The Schumer-Manchin deal would restore federal tax credits to the full rate for renewable energy projects completed in 2022 or later. 
 
They would remain at this level for at least the next 10 years.
 
Thus, for example, solar projects completed in 2022 would qualify for a 30% investment tax credit. 
 
The ITC could reach as high as 50% depending on the location of the project and whether it uses domestic content, but only for projects that are completed in 2023 or later.
 
Wind and geothermal projects completed in 2022 should qualify for production tax credits of $26 a MWh.  The PTC amount is adjusted each year for inflation.
 
The tax credit amounts would start to phase down after annual greenhouse gas emissions from US electricity generation fall by at least 75% from 2022 levels, but not before 2032.  
 
Projects starting construction two years after the phase down starts would qualify for tax credits at 75% of the full rate.  Projects starting construction three years after would qualify for tax credits at 50% of the full rate.  Thus, for example, if the phase out trigger is reached in 2032, projects starting construction in 2033 would still qualify for tax credits at the full rate.
 
The bill provides a new 30% investment tax credit for standalone storage.
 
Solar developers would have the option to claim PTCs instead of ITCs on projects placed in service in 2022 or later. 
 
Tax Equity
 
Starting next year, companies would be allowed to sell most energy-related tax credits to other companies without having to resort to complicated tax equity structures.

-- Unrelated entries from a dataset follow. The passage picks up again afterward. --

Crystal  Space group  Case  Method  Remark  Result
K2Ba2UO2S4  Cm  Ba/K site exchange, charge: 0  ML-r²SCAN  -  energy cost of swapping two nearby atoms 0.12 eV
LaTi4N6 (lanthanum titanium nitride)  Cmcm  (021) slab  ML-r²SCAN  -  HCOO adsorption energy using the regularized-restored SCAN (r²SCAN) functional -3.05 eV
C2H4Li2N2O6S  P21/c  (001) surface, from the bulk band edges  ML-HSE  -  valence band maximum below the vacuum level 7.46 eV
Pb2MnHfO6 (lead manganese hafnium oxide)  I4/m  T = 300 K  ML-r²SCAN+U  -  monoisotopic lattice thermal conductivity 1.58 W/m·K
Hg2BeTe3 (mercury beryllium telluride)  Cmc21  -  ML-HSE  -  predicted band gap 1.25 eV
Li3P7  P212121  C on P's site  ML-DD-RSH-CAM  further charges may be stable  transition level ε(−/0) measured from the VBM 0.72 eV
Hf2TaNb2  P4/mbm  -  ML-r²SCAN, quasi-harmonic to first order  -  r2SCAN-calculated average linear thermal expansivity at T = 300 K 6.8 ×10⁻⁶ K⁻¹
Hf (hafnium)  Im-3m  isolated Sc solute atom  ML-r²SCAN  -  impurity solution energy relative to its pure element 0.24 eV
junction between KNbO3 and LaAl0.25Lu0.75O3, pseudomorphic on BiScO3(001)  -  -  an ML model of a dielectric-dependent hybrid + SOC  this method failed a lab check  conduction band discontinuity ΔEc (positive if higher in LaAl0.25Lu0.75O3) 3.81 eV
La3SmO6  R-3  interstitial O, in the growth that favours it most  ML-r²SCAN with HSE06 band edges  further charges may be stable  defect formation energy E^f for a mid-gap Fermi level 0.00 eV
AgScZrS4 (silver scandium zirconium sulfide)  Imma  -  ML-r²SCAN  without LO-TO splitting  maximum zone-center phonon frequency (no LO-TO splitting) 366 cm-1
B12H8MnAs2F3Sn  P-1  -  ML-r²SCAN+rVV10  -  CBM effective mass 4.0 m₀
non-crystalline 80.2HfO2-11.4La2O3-6B2O3-2.4Al2O3 (mol%)  -  -  ML-r²SCAN  a learned potential made the glass  static dielectric constant 18.6
Bi(0001)–MgF2(110) (rutile structure) interface  -  -  ML-r²SCAN+rVV10 with HSE06 band edges  -  Schottky barrier to the conduction band 2.64 eV
non-crystalline 51MgO-36WO3-13ZrO2 (mol%)  -  -  ML-r²SCAN  a learned potential made the glass  static dielectric constant 12.4
largely disordered HfPt on amorphous HfO2  -  -  ML-r²SCAN  a learned potential made the glass; this method failed a lab check  Φm,eff 3.62 eV
Na2Mo2O7 (sodium dimolybdate)  C2  -  ML-r²SCANh  without LO-TO splitting  maximum zone-center phonon frequency (no LO-TO splitting) 971 cm-1
Cu3Zn2O5  P-1  (1-11) surface, from the bulk band edges  ML-r²SCAN+U  -  valence band maximum below the vacuum level 5.41 eV
Au2CuSi (gold copper silicide)  Imm2  -  ML-r²SCAN  -  plasma frequency ωp 5.77 eV
Bi6WSe12 (bismuth tungsten selenide)  R-3  -  ML-HSE  without LO-TO splitting  maximum zone-center phonon frequency (no LO-TO splitting) 231 cm-1
MgIn2SiN4  Pmn21  -  an ML model of an optimally tuned hybrid with spin-orbit coupling  -  predicted band gap 2.95 eV
Mo3Si on α-Ga2O3(0001)  -  -  ML-r²SCAN  -  interfacial energy per unit area (γ_int) 0.66 J m⁻²
Sc2AlH2 (scandium aluminum hydride)  P-3m1  -  ML-r²SCAN  -  predicted band gap 0.00 eV
NiAl(110)–BeAl2O4(101) (olivine structure) interface  -  -  ML-r²SCAN+rVV10 with HSE06 band edges  -  Schottky barrier to the conduction band 4.30 eV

A fitted model's guesses for known or invented materials

Q: What does ML-r2SCAN give for the (0001) surface plane of platinum thorium telluride (PtThTe₂) (P3m1, no. 156) (from the bulk band edges)?
A: The IP is 5.23 eV.

Task: estimate the ML-r²SCAN with hybrid band edges result for amorphous Sm0.7Sc0.3O1.5 on 4H-SiC (remark: a learned potential made the glass; this method failed a lab check; 4f levels left out).
Answer: ΔE_c (Sm₀.₇Sc₀.₃O₁.₅ relative to 4H-SiC) -0.05 eV

Q: What does an ML model of a learned potential give for Ta₂O₅–SiO₂–Y₂O₃–TiO₂ glass (34.8 mol% Ta₂O₅, 42 mol% SiO₂, 10.1 mol% Y₂O₃, 13 mol% TiO₂)?
A: The density is 5.19 g/cm3.

Task: estimate the ML-r²SCAN with HSE06 band edges result for V3Pt on InAlAs2(110) (remark: this method failed a lab check).
Answer: n-type Schottky barrier 0.50 eV

Q: What does ML-r2SCAN give for MgScBe3Al4IrO13 (Cmc21)?
A: The ΔE_f is -2.95 eV atom⁻¹.

Task: estimate the ML-HSE06 result for AgBr₁₁CuGaRb₅ (P6₃/mmc, no. 194).
Answer: estimated bandgap 0.68 eV

Q: What does ML-r²SCAN+D3 give for Si₁₃As₂₁Sb₇Te₅₆Se₃ glass (at.%) (remark: a learned potential made the glass)?
A: The estimated electronic gap not counting tail states is 1.15 eV.

Q: What does ML-r²SCAN with hybrid band edges give for amorphous Ca0.9Ge0.1O1.1 on GaN (remark: a learned potential made the glass; this method failed a lab check)?
A: The ΔE_c (Ca₀.₉Ge₀.₁O₁.₁ relative to GaN) is 1.11 eV.

Task: estimate the ML-r²SCAN+rVV10 result for amorphous Co34Ge27Zn27Si12 oxide (remark: a learned potential made the glass).
Answer: density 4.65 g/cm3

Task: estimate the ML-r2SCAN result for Bi₂NScY₃ (Immm, no. 71).
Answer: modulus of rigidity 36.6 GPa

Task: estimate the ML-r2SCAN result for LaMg₃S₆Sb₅Se₆ (Cm, no. 8).
Answer: electron effective mass 0.43 m_0

Task: estimate the ML-r²SCAN+U+rVV10 result for the (101) surface of ScVO4 (I41/a).
Answer: IP 7.25 eV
Values estimated by a neural network for real and hypothetical materials:

[ML-r2SCAN] Sr3YSi4Sn2Au10 (space group P4/m): P-wave velocity VP = 3.4 km/s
ML-r2SCAN meta-GGA gives Ga3 Yb1 [Pm-3m] an E_f of -0.47 eV per atom. ML-r²SCAN+rVV10 predicts that Ge2 S3 Sn1 [Pmn2_1] has an E_f of -0.32 eV per atom. ML-r²SCAN+D4 predicts that Bi2YSe3 [P-3m1] has an E_f of -0.97 eV per atom. ML-r²SCAN+rVV10 predicts that Br8 Ga2 Mg3 [P-31m] has an E_f of -1.33 eV per atom.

The seller will not have to report the cash purchase price as income. 
 
The tax credit buyer must pay cash.  It cannot be related to the seller.
 
The seller can sell all or part of its tax credits. It can decide each year how much to sell.
 
The bill also allows most energy-related tax credits that a company cannot use to be carried back three years to get refunds of taxes paid in the past and to carry any remaining tax credits forward for up to 22 years (rather than the current 1-year carryback and 20-year carryforward).  This change does not take effect until 2023. Tax credits that are carried backward or forward cannot be sold.
 
The renewable energy industry had been hoping for a “direct-pay” alternative to tax credits where companies could be paid the full cash value of the tax credits by the IRS under a tax refund mechanism.
 
The additional three types of tax credits that real taxpayers can ask the IRS to pay them in cash are section 45Q credits for capturing carbon emissions, production tax credits for making clean hydrogen and production tax credits for “advanced manufacturing” of wind turbines, towers, blades, solar panels, inverters, trackers, batteries and lots of other products.
 
It will probably be better to wait for an IRS refund for 100% of the credit amount in cash rather than sell these three types of tax credits to third parties for less than the full credit amount. 
 
Fine Print
 
There are two sets of fine print.
 
Project owners must make sure their construction contractors pay laborers and mechanics the same Davis-Bacon wages that are paid on federal construction jobs not only during construction, but also on later repairs and improvements. 
 
Possible 50% ITC
 
The bill has domestic content requirements that are a carrot.
 
The carrot is the ability to claim as much as an extra 10% investment tax credit (or a 10% increase in PTC amount) by using domestic content.
 
Domestic content means all steel, iron and manufactured products must be produced in the United States.  Manufactured products would be considered US made if at least 40% of all the manufactured products used in the project are US made.  The percentage would increase for projects that start construction after 2024 and eventually reach 55% for projects with 2027 or later construction-start dates.  The percentage for offshore wind projects would start at 20% and increase over time, reaching 55% for projects with 2028 or later construction starts.
 
Projects in certain locations will qualify for as much as another 10% ITC (or another 10% increase in PTC amount).
 
The extra tax credits will apply to projects on brownfield sites, in any “area” that at any time after 1999 had “significant employment related to the extraction, processing, transport, or storage of coal, oil, or natural gas” or in census tracts (or adjoining tracts) where a coal mine closed after 1999 or a coal-fired generating “unit” was retired after 2009. 
 
The bill would let all storage facilities be depreciated using 5-year MACRS depreciation.
 
It also increases and liberalizes section 45Q tax credits for carbon capture and allows a tax credit of up to $3 kilogram for producing clean hydrogen.
 
______________________________________________
Cheers
Jeff
Comment by Paddymelt on Jul 31, 2022 8:31pm
Jeff thank you for the thorough explanation. Although i am getting a sneaky suspicion that the Schneppster is secretly on your pay roll. How else to explain that he constantly brings up such negative scenarios as to the future prospectts for GRB. Yet these scenarios play perfectly into your hands and gives you the forum to not only correct his accusations but at the same time allows you to ...more  
Comment by Antioch1202 on Aug 01, 2022 4:38am
This is as good as it gets...we'll see huge upside from here
Comment by PartlyCloudy on Aug 01, 2022 7:19am
So you could sell the ITC for cash right off the bat? For the duration of the PPA? Is that how it would work if the bill is passed? I like it. Makes sense, but sure is a big change.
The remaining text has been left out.